The Old Man and the Sea

When I was in college, I minored in English, which enabled me to read wonderful books by authors such as Joyce, Faulkner, and others and still receive credit. While my friends regurgitated formulas for their Chemistry tests, I coughed up just enough b.s. to fool my professor into thinking I had actually read the book. Trust me: English is a wonderful minor or major, especially for those of you interested in spending more time screwing around and less time reading textbooks.

Anyhow, one of the short stories in which I indulged was Edith Wharton's Roman Fever (and, yes, I do believe this is the first time Edith Wharton has been referenced by a basketball blog). While not a travel piece, the story was reflective of the re-discovery of Italy by Americans as a travel destination in the late 1800s and early 1900s.

Like scores of writers before and since, Wharton delivered beautiful passages describing Rome and Italy.
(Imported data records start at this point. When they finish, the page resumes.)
Relaxed surfaces of BCrO3 (R-3c)

Miller indices refer to the conventional cell with roughly a = 4.6 Å, c = 14.2 Å. A slab's termination, or an adsorbate's site, needn't be the most stable one. Unless it was free, the lattice is the bulk crystal's, which may come from another functional.

A (10-14) slab (8 B, 8 Cr and 24 O atoms), relaxed in r2SCAN:
40
Lattice="4.5828 0 0 0 7.11 0 0 0 23.8321" pbc="T T F"
O 0.759 2.582 7.186
O 3.824 6.137 7.186
O 3.227 3.504 7.837
O 1.356 7.059 7.837
B 0.041 3.474 7.891
B 4.542 7.029 7.891
Cr 2.237 1.744 8.017
Cr 2.346 5.299 8.017
O 3.891 0.827 8.739
O 0.692 4.382 8.739
O 1.604 1.994 9.816
O 2.978 5.549 9.816
Cr 4.569 1.1 10.57
B 2.298 2.894 10.603
O 3.668 2.888 10.578
Cr 0.014 4.655 10.57
O 0.914 6.443 10.578
B 2.285 6.449 10.603
O 2.976 0.218 11.394
O 1.607 3.773 11.394
O 0.684 1.389 12.438
O 3.899 4.944 12.438
B 4.576 2.268 13.229
B 0.007 5.823 13.229
Cr 2.277 0.507 13.262
O 3.206 2.274 13.254
Cr 2.305 4.062 13.262
O 1.377 5.829 13.254
O 0.687 3.168 14.016
O 3.896 6.723 14.016
O 1.6 0.78 15.093
O 2.983 4.335 15.093
Cr 0.055 3.418 15.815
Cr 4.528 6.973 15.815
B 2.251 1.688 15.941
B 2.332 5.243 15.941
O 3.648 1.658 15.994
O 0.935 5.213 15.994
O 1.533 2.58 16.646
O 3.05 6.135 16.646

A (10-14) slab with OH added as an adsorbate (16 B, 16 Cr, 1 H and 49 O atoms, net moment 1 μB), relaxed in r2SCAN with the first 40 atoms held:
82
Lattice="4.5828 7.11 0 -4.5828 7.11 0 0 0 23.8321" pbc="T T F"
O 0.759 2.582 5.936
O -0.759 6.137 5.936
O 3.824 6.137 5.936
O 0.759 9.692 5.936
O -1.356 3.504 6.587
B 0.041 3.474 6.641
B -0.041 7.029 6.641
O -3.227 7.059 6.587
O 1.356 7.059 6.587
O -1.356 10.614 6.587
B 0.041 10.584 6.641
B -0.041 14.139 6.641
Cr -2.237 5.299 6.767
Cr 2.346 5.299 6.767
Cr -2.346 8.854 6.767
Cr 2.237 8.854 6.767
O 0.692 4.382 7.489
O -0.692 7.937 7.489
O 3.891 7.937 7.489
O 0.692 11.492 7.489
O -1.604 5.549 8.566
O 2.978 5.549 8.566
O -2.978 9.104 8.566
O 1.604 9.104 8.566
Cr -0.014 1.1 9.32
O -0.914 2.888 9.328
Cr 0.014 4.655 9.32
O -3.668 6.443 9.328
O 0.914 6.443 9.328
Cr -0.014 8.21 9.32
O -0.914 9.998 9.328
Cr 0.014 11.765 9.32
B -2.298 6.449 9.353
B 2.285 6.449 9.353
B -2.285 10.004 9.353
B 2.298 10.004 9.353
O 1.607 3.773 10.144
O -1.607 7.328 10.144
O 2.976 7.328 10.144
O 1.607 10.883 10.144
O 0.69 1.378 11.186
O -0.682 4.957 11.198
O 0.686 8.496 11.184
O -0.683 12.056 11.185
O -1.375 2.267 12
B -0.004 2.258 11.97
Cr -2.27 4.062 11.993
Cr 2.303 4.062 12.001
O -3.202 5.828 12.003
B 0.001 5.843 12.007
O 1.379 5.83 12.004
Cr -2.282 7.607 12.023
Cr 2.269 7.61 12.01
O -1.374 9.383 12.002
B -0.005 9.374 11.976
B 0.011 12.933 11.975
O 0.692 3.158 12.757
O -0.665 6.74 12.807
O 3.895 6.717 12.769
O 0.692 10.278 12.755
O -1.583 4.339 13.813
O -1.592 11.435 13.83
O -2.982 7.888 13.853
O 1.584 7.881 13.854
Cr 0.054 3.405 14.547
B -2.246 5.239 14.636
Cr 0.062 10.53 14.551
Cr -0.048 14.084 14.556
O -0.936 1.642 14.735
O 0.944 5.191 14.72
B 2.339 5.216 14.679
B -2.327 8.802 14.696
B 2.249 8.814 14.673
O 0.947 12.334 14.715
Cr 0.001 6.984 14.765
O -0.934 8.787 14.758
O -1.534 6.152 15.338
O 1.583 9.771 15.334
O 1.524 2.583 15.393
O 3.057 6.094 15.415
O 0.728 7.324 16.312
H 1.559 6.805 16.4

A (10-14) slab with OH added as an adsorbate (16 B, 16 Cr, 1 H and 49 O atoms, net moment 1 μB), relaxed in r2SCAN with the first 40 atoms held:
82
Lattice="4.5828 7.11 0 -4.5828 7.11 0 0 0 23.8321" pbc="T T F"
O 0.759 2.582 5.936
O -0.759 6.137 5.936
O 3.824 6.137 5.936
O 0.759 9.692 5.936
O -1.356 3.504 6.587
B 0.041 3.474 6.641
B -0.041 7.029 6.641
O -3.227 7.059 6.587
O 1.356 7.059 6.587
O -1.356 10.614 6.587
B 0.041 10.584 6.641
B -0.041 14.139 6.641
Cr -2.237 5.299 6.767
Cr 2.346 5.299 6.767
Cr -2.346 8.854 6.767
Cr 2.237 8.854 6.767
O 0.692 4.382 7.489
O -0.692 7.937 7.489
O 3.891 7.937 7.489
O 0.692 11.492 7.489
O -1.604 5.549 8.566
O 2.978 5.549 8.566
O -2.978 9.104 8.566
O 1.604 9.104 8.566
Cr -0.014 1.1 9.32
O -0.914 2.888 9.328
Cr 0.014 4.655 9.32
O -3.668 6.443 9.328
O 0.914 6.443 9.328
Cr -0.014 8.21 9.32
O -0.914 9.998 9.328
Cr 0.014 11.765 9.32
B -2.298 6.449 9.353
B 2.285 6.449 9.353
B -2.285 10.004 9.353
B 2.298 10.004 9.353
O 1.607 3.773 10.144
O -1.607 7.328 10.144
O 2.976 7.328 10.144
O 1.607 10.883 10.144
O 0.693 1.396 11.192
O -0.684 4.938 11.191
O 0.681 8.493 11.191
O -0.683 12.057 11.18
O -1.373 2.273 11.998
B -0.002 2.274 11.985
Cr -2.286 4.048 12.022
Cr 2.311 4.074 12.015
O -3.2 5.826 11.986
B 0.005 5.817 11.983
O 1.373 5.832 12.013
Cr -2.293 7.613 11.996
Cr 2.263 7.62 12.006
O -1.372 9.381 12.009
B 0.004 9.382 11.999
B 0.018 12.924 11.966
O 3.906 6.74 12.741
O 0.692 3.161 12.794
O -0.687 6.706 12.785
O 0.701 10.262 12.789
O -3.017 7.838 13.828
O -1.574 11.476 13.768
O -1.603 4.342 13.86
O 1.583 7.873 13.857
Cr 4.483 7.023 14.501
Cr 0.053 3.435 14.588
Cr -0.026 6.922 14.587
Cr -0.054 10.569 14.636
O -0.96 1.688 14.687
B -2.273 5.262 14.687
B -2.354 8.709 14.705
O -0.971 8.713 14.746
B 2.204 8.828 14.683
O 0.909 12.392 14.701
O 1.018 5.141 14.943
B 2.485 5.01 14.971
O 3.102 6.33 15.267
O 1.454 2.426 15.445
O -1.535 6.129 15.404
O 1.504 9.698 15.409
O -1.405 11.289 16.04
H -2.02 10.539 16.22

A (10-14) slab (16 B, 16 Cr and 48 O atoms), relaxed in HSE06+D4 with the first 40 atoms held:
80
Lattice="4.5828 7.11 0 -4.5828 7.11 0 0 0 23.8321" pbc="T T F"
O 0.759 2.582 5.936
O -0.759 6.137 5.936
O 3.824 6.137 5.936
O 0.759 9.692 5.936
O -1.356 3.504 6.587
B 0.041 3.474 6.641
B -0.041 7.029 6.641
O -3.227 7.059 6.587
O 1.356 7.059 6.587
O -1.356 10.614 6.587
B 0.041 10.584 6.641
B -0.041 14.139 6.641
Cr -2.237 5.299 6.767
Cr 2.346 5.299 6.767
Cr -2.346 8.854 6.767
Cr 2.237 8.854 6.767
O 0.692 4.382 7.489
O -0.692 7.937 7.489
O 3.891 7.937 7.489
O 0.692 11.492 7.489
O -1.604 5.549 8.566
O 2.978 5.549 8.566
O -2.978 9.104 8.566
O 1.604 9.104 8.566
Cr -0.014 1.1 9.32
O -0.914 2.888 9.328
Cr 0.014 4.655 9.32
O -3.668 6.443 9.328
O 0.914 6.443 9.328
Cr -0.014 8.21 9.32
O -0.914 9.998 9.328
Cr 0.014 11.765 9.32
B -2.298 6.449 9.353
B 2.285 6.449 9.353
B -2.285 10.004 9.353
B 2.298 10.004 9.353
O 1.607 3.773 10.144
O -1.607 7.328 10.144
O 2.976 7.328 10.144
O 1.607 10.883 10.144
O 0.683 1.391 11.168
O -0.683 4.946 11.168
O 0.683 8.501 11.168
O -0.683 12.056 11.168
B -0.009 2.274 11.949
B 0.009 5.829 11.949
B -0.009 9.384 11.949
B 0.009 12.939 11.949
O -1.377 2.278 11.975
Cr -2.277 4.066 11.985
Cr 2.306 4.066 11.985
O -3.206 5.833 11.975
O 1.377 5.833 11.975
Cr -2.306 7.621 11.985
Cr 2.277 7.621 11.985
O -1.377 9.388 11.975
O 0.686 3.174 12.727
O -0.686 6.729 12.727
O 3.896 6.729 12.727
O 0.686 10.284 12.727
O -1.598 4.339 13.805
O -2.985 7.894 13.805
O 1.598 7.894 13.805
O -1.598 11.449 13.805
Cr 0.055 3.428 14.514
Cr -0.055 6.983 14.514
Cr 0.055 10.538 14.514
Cr -0.055 14.093 14.514
B -2.251 5.253 14.643
B 2.332 5.253 14.643
B -2.332 8.808 14.643
B 2.251 8.808 14.643
O -0.937 1.668 14.689
O 0.937 5.223 14.689
O -0.937 8.778 14.689
O 0.937 12.333 14.689
O 1.528 2.59 15.338
O -1.528 6.145 15.338
O 3.055 6.145 15.338
O 1.528 9.7 15.338

A (10-14) slab with OH added as an adsorbate (16 B, 16 Cr, 1 H and 49 O atoms, net moment 1 μB), relaxed in HSE06+D4 with the first 40 atoms held:
82
Lattice="4.5828 7.11 0 -4.5828 7.11 0 0 0 23.8321" pbc="T T F"
O 0.759 2.582 5.936
O -0.759 6.137 5.936
O 3.824 6.137 5.936
O 0.759 9.692 5.936
O -1.356 3.504 6.587
B 0.041 3.474 6.641
B -0.041 7.029 6.641
O -3.227 7.059 6.587
O 1.356 7.059 6.587
O -1.356 10.614 6.587
B 0.041 10.584 6.641
B -0.041 14.139 6.641
Cr -2.237 5.299 6.767
Cr 2.346 5.299 6.767
Cr -2.346 8.854 6.767
Cr 2.237 8.854 6.767
O 0.692 4.382 7.489
O -0.692 7.937 7.489
O 3.891 7.937 7.489
O 0.692 11.492 7.489
O -1.604 5.549 8.566
O 2.978 5.549 8.566
O -2.978 9.104 8.566
O 1.604 9.104 8.566
Cr -0.014 1.1 9.32
O -0.914 2.888 9.328
Cr 0.014 4.655 9.32
O -3.668 6.443 9.328
O 0.914 6.443 9.328
Cr -0.014 8.21 9.32
O -0.914 9.998 9.328
Cr 0.014 11.765 9.32
B -2.298 6.449 9.353
B 2.285 6.449 9.353
B -2.285 10.004 9.353
B 2.298 10.004 9.353
O 1.607 3.773 10.144
O -1.607 7.328 10.144
O 2.976 7.328 10.144
O 1.607 10.883 10.144
O 0.689 1.379 11.168
O -0.681 4.961 11.181
O 0.684 8.498 11.165
O -0.681 12.058 11.167
B -0.006 2.263 11.941
B -0.008 9.379 11.947
B 0.013 12.938 11.947
O -1.375 2.271 11.973
Cr -2.269 4.065 11.969
Cr 2.305 4.065 11.976
O -3.202 5.832 11.976
B 0.005 5.847 11.982
O 1.38 5.833 11.978
Cr -2.284 7.611 11.999
Cr 2.268 7.614 11.984
O -1.374 9.386 11.976
O 0.69 3.164 12.719
O 3.896 6.723 12.731
O 0.689 10.285 12.716
O -0.662 6.747 12.773
O -1.583 4.343 13.778
O -2.986 7.891 13.818
O 1.58 7.887 13.812
O -1.593 11.44 13.795
Cr 0.053 3.41 14.498
Cr 0.062 10.537 14.503
Cr -0.052 14.093 14.508
B -2.247 5.249 14.589
B 2.335 5.227 14.629
B 2.248 8.822 14.621
O -0.938 1.649 14.68
O 0.941 5.201 14.661
Cr -0.002 6.988 14.713
B -2.328 8.807 14.65
O -0.936 8.789 14.707
O 0.948 12.344 14.666
O 1.522 2.591 15.337
O -1.528 6.161 15.28
O 1.58 9.776 15.276
O 3.051 6.108 15.358
O 0.714 7.308 16.247
H 1.555 6.81 16.331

If you've visited Italy, you know from whence she speaks, and you can understand why seemingly every major writer of the last 100 years has put pen to paper to extol its virtues.

So that's why I was so surprised to read the details of Shawn Kemp's introductory press conference to the media over in Italy. Leave it to Kemp to summarize so beautifully and so succinctly what makes Italy such a wonderful country.

Q: The life of Montegranaro is very different from that of Seattle: does that bother you?

Kemp: “But here there are beautiful people and there is the sea… For me that is good."

Ernest Hemingway could not have said it any better.